## EXERCISE DIRECTIONS
Nothing but the lines from the one containing "Q: What does r2SCAN meta-GGA give for MnFeBeSi" through the one containing "Q: What does r2SCAN meta-GGA give for hexagonal MgMn2S3", both included, should be given again, each exactly as written below.

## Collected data
--------------------------------

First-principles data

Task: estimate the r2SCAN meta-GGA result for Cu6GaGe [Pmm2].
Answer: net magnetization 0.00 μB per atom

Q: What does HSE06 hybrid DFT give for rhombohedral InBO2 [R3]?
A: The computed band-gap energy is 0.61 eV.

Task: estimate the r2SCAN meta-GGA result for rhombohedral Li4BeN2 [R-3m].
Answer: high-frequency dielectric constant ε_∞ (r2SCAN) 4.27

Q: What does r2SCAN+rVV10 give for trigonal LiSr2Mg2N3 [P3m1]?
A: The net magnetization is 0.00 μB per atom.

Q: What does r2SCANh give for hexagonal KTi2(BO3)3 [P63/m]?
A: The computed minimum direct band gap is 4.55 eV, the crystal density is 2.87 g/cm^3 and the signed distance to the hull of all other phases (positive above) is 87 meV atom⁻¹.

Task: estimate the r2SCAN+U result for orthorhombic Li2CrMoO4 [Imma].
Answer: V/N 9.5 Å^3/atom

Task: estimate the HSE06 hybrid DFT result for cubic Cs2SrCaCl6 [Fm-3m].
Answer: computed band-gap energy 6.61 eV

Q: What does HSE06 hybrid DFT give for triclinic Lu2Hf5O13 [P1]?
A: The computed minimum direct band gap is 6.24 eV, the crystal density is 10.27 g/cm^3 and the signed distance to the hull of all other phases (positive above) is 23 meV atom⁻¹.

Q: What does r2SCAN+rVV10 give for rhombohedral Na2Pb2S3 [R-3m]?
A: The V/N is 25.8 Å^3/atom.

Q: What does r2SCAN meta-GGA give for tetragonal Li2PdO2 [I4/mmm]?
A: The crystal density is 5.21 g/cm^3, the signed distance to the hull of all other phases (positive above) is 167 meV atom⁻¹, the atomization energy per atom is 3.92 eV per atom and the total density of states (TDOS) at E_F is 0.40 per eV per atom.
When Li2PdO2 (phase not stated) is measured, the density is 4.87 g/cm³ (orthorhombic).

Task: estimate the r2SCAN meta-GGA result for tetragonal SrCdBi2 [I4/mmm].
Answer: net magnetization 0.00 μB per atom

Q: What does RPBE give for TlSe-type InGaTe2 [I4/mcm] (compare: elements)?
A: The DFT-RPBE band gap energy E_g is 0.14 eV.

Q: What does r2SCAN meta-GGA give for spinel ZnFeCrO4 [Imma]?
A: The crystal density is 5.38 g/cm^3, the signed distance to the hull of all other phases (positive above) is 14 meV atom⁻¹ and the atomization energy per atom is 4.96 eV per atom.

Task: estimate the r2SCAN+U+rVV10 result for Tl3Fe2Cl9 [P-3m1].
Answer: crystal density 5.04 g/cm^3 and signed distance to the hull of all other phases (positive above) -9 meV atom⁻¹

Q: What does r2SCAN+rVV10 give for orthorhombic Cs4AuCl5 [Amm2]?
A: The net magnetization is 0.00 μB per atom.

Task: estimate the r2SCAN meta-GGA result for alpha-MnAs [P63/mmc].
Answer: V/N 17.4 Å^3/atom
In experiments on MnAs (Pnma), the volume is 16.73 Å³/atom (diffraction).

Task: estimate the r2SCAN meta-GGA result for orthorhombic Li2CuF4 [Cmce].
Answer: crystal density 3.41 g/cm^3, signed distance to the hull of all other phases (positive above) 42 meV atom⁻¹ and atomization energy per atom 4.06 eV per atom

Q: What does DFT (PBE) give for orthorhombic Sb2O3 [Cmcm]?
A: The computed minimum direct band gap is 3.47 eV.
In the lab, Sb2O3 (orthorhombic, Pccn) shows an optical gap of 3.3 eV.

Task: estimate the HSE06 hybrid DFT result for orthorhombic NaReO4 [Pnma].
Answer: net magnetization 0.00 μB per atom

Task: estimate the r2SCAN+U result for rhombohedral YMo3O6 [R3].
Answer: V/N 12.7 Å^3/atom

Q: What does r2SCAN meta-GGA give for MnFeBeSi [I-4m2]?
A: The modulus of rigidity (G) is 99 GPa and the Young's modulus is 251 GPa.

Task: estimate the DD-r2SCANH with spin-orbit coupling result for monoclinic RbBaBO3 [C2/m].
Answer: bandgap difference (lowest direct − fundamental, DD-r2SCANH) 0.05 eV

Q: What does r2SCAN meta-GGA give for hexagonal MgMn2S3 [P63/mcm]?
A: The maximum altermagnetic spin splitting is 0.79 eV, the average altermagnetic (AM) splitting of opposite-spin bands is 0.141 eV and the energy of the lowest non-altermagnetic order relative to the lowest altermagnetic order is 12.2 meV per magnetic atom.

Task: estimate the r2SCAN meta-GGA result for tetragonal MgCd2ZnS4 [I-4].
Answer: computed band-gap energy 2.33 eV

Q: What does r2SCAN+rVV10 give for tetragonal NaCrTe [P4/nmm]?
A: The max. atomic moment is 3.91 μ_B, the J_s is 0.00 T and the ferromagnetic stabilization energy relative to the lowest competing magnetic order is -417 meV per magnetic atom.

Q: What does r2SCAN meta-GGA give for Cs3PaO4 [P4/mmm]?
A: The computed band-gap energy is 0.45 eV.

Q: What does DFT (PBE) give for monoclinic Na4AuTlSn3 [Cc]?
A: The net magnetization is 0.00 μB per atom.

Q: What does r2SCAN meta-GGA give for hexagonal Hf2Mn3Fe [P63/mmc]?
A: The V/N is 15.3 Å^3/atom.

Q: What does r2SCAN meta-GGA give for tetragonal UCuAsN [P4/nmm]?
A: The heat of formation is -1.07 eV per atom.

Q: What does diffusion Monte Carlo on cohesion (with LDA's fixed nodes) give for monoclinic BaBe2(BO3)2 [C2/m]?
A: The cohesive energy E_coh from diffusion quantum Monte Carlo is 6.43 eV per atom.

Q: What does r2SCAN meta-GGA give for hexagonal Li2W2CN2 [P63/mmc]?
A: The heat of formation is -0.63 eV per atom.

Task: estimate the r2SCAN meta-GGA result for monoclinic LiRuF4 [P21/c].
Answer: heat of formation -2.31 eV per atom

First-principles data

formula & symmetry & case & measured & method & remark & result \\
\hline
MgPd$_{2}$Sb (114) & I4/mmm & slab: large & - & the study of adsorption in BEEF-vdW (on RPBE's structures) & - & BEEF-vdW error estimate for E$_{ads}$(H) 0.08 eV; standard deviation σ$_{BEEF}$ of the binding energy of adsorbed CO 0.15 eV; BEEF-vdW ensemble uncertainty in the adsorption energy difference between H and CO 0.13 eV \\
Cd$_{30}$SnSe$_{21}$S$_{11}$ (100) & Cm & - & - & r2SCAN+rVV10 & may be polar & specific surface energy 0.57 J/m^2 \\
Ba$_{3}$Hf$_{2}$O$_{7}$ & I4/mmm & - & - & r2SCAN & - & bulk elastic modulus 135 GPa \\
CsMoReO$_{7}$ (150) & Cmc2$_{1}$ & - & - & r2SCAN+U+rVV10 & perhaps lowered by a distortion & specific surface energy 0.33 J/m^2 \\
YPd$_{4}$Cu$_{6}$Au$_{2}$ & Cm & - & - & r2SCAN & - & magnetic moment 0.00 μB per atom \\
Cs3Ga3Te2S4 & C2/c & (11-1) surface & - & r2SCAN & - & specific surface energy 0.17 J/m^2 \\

--------------------------------

## RESPONSE AREA
Q: What does r2SCAN meta-GGA give for MnFeBeSi [I-4m2]?
A: The modulus of rigidity (G) is 99 GPa and the Young's modulus is 251 GPa.

Task: estimate the DD-r2SCANH with spin-orbit coupling result for monoclinic RbBaBO3 [C2/m].
Answer: bandgap difference (lowest direct − fundamental, DD-r2SCANH) 0.05 eV

Q: What does r2SCAN meta-GGA give for hexagonal MgMn2S3 [P63/mcm]?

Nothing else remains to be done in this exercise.